The last coffee shop I visited in Minneapolis before John and I left Bethany was a Dunn Brothers, right next to the library. I went there and ordered a nice steaming cup of tea, enjoying its flavour while also appreciating the fragrant smell of coffee. There I ran into a girl from John’s class who had done her internship the previous year in India. We talked about it, as well as some of her experiences before Aria demanded that we leave.:-)
Now, living in India has become a reality. It is very different from anything I have yet experienced and I’ve been craving a taste of something familiar. God, of course, knew this and dropped a gift in my lap. John came home from work one day and mentioned that he’d seen not only one, but two coffeeshops about one and a half or two kilometres from our apartment. So on Saturday we decided to visit one of them that is called “Café: Coffee Day”. The auto rickshaw dropped us off at the front entrance and we walked through the many tables and chairs in the patio area, and then into the cool air-conditioned interior.
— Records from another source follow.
First-principles data

r²SCAN gives ZnAgRu [P4/nmm] an interband ε2 (0.5 eV) of 18, an interband ε2 (0.75 eV) of 29, an interband ε2 (1 eV) of 44, an interband ε2 (1.25 eV) of 52, an interband ε2 (1.5 eV) of 47 and an interband ε2 (2 eV) of 28.

r²SCAN gives Pd$_{2}$LaSi$_{3}$ [I4/mmm] an interband ε2 (3 eV) of 10 and an interband ε2 (5 eV) of 8.2.

r²SCAN gives AlCuBaGe$_{2}$ [I$\bar{4}$m2] an interband ε2 (0.5 eV) of 27, an interband ε2 (0.75 eV) of 28, an interband ε2 (1 eV) of 21, an interband ε2 (1.25 eV) of 24, an interband ε2 (1.5 eV) of 23 and an interband ε2 (2 eV) of 20.

r²SCAN predicts that Pd$_{2}$LaGeSi [I4mm] has an interband ε2 (3 eV) of 7.4 and an interband ε2 (5 eV) of 8.4.

r2SCAN+rVV10 gives Bi$_{2}$Nb [C2/m] an interband ε2 (0.5 eV) of 30, an interband ε2 (0.75 eV) of 23, an interband ε2 (1 eV) of 20, an interband ε2 (1.25 eV) of 21, an interband ε2 (1.5 eV) of 27 and an interband ε2 (2 eV) of 28.

r²SCAN predicts that Ir$_{3}$Y$_{7}$ [P6$_{3}$mc] has an interband ε2 (0.5 eV) of 87, an interband ε2 (0.75 eV) of 53, an interband ε2 (1 eV) of 35, an interband ε2 (1.25 eV) of 30, an interband ε2 (1.5 eV) of 22 and an interband ε2 (2 eV) of 16.

r²SCAN predicts that CoFe$_{3}$Zr$_{2}$ [R$\bar{3}$m] has an interband ε2 (0.5 eV) of 52, an interband ε2 (0.75 eV) of 34, an interband ε2 (1 eV) of 32, an interband ε2 (1.25 eV) of 36, an interband ε2 (1.5 eV) of 36 and an interband ε2 (2 eV) of 25.

r²SCAN predicts that AlZn$_{3}$La$_{4}$ [R$\bar{3}$m] has an interband ε2 (3 eV) of 8.3 and an interband ε2 (5 eV) of 5.6.

r²SCAN gives In$_{5}$NiCa [P4/mmm] an interband ε2 (0.5 eV) of 63, an interband ε2 (0.75 eV) of 53, an interband ε2 (1 eV) of 53, an interband ε2 (1.25 eV) of 44, an interband ε2 (1.5 eV) of 34 and an interband ε2 (2 eV) of 25.

r²SCAN predicts that Zn$_{6}$RhMn [P$\bar{6}$m2] has an interband ε2 (0.5 eV) of 57, an interband ε2 (0.75 eV) of 41, an interband ε2 (1 eV) of 37, an interband ε2 (1.25 eV) of 29, an interband ε2 (1.5 eV) of 22 and an interband ε2 (2 eV) of 17.

r²SCAN predicts that Al$_{6}$GaAg$_{2}$ [Immm] has an interband ε2 (3 eV) of 10 and an interband ε2 (5 eV) of 2.2.

r²SCAN predicts that PtTi$_{3}$C [Imma] has an interband ε2 (3 eV) of 17 and an interband ε2 (5 eV) of 12.

r²SCAN predicts that PrPd3S4 [Pm-3n] has an interband ε2 (0.5 eV) of 23, an interband ε2 (0.75 eV) of 6.8, an interband ε2 (1 eV) of 3.1, an interband ε2 (1.25 eV) of 5.4, an interband ε2 (1.5 eV) of 6.4 and an interband ε2 (2 eV) of 14.

r²SCAN gives Au$_{2}$Mg$_{9}$Sr [I4$_{1}$/amd] an interband ε2 (3 eV) of 6.6 and an interband ε2 (5 eV) of 2.1.

r²SCAN gives CrW$_{3}$V$_{2}$ [Cmmm] an interband ε2 (0.5 eV) of 49, an interband ε2 (0.75 eV) of 38, an interband ε2 (1 eV) of 35, an interband ε2 (1.25 eV) of 37, an interband ε2 (1.5 eV) of 29 and an interband ε2 (2 eV) of 25.

r²SCAN gives GaCuRh$_{2}$ [P4/mmm] an interband ε2 (3 eV) of 14 and an interband ε2 (5 eV) of 5.2.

What happiness I felt to see a poster board up advertising frappés, mochas, espressos and cappuccinos! I found myself incredulous. The people were all young, many of them in “hip” clothing, enjoying times with friends. One guy asked to snap a picture of Aria with his cell phone (we feel like celebrities wherever we go!). We savoured our drinks (an almond frappé and a mocha on the rocks) and enjoyed the comfortable couches.
The next day we decided to check out the other one, called “Barista”. This one expressed some Italian flair and I enjoyed a cappuccino reminiscent of those I’d enjoyed in Italy. This place also had comfortable couches and chairs, and I was encouraged to see that people spent time enjoying, simply enjoying themselves. It didn’t feel like a place that would push you out because you’d already been there an hour. No, it was the type of place that said, “Please, come in. Sit a spell.” In all honesty, being in that coffeeshop was like being in one of the many in Minneapolis. It was a delightful treat— a little taste of home in the midst of all that is different.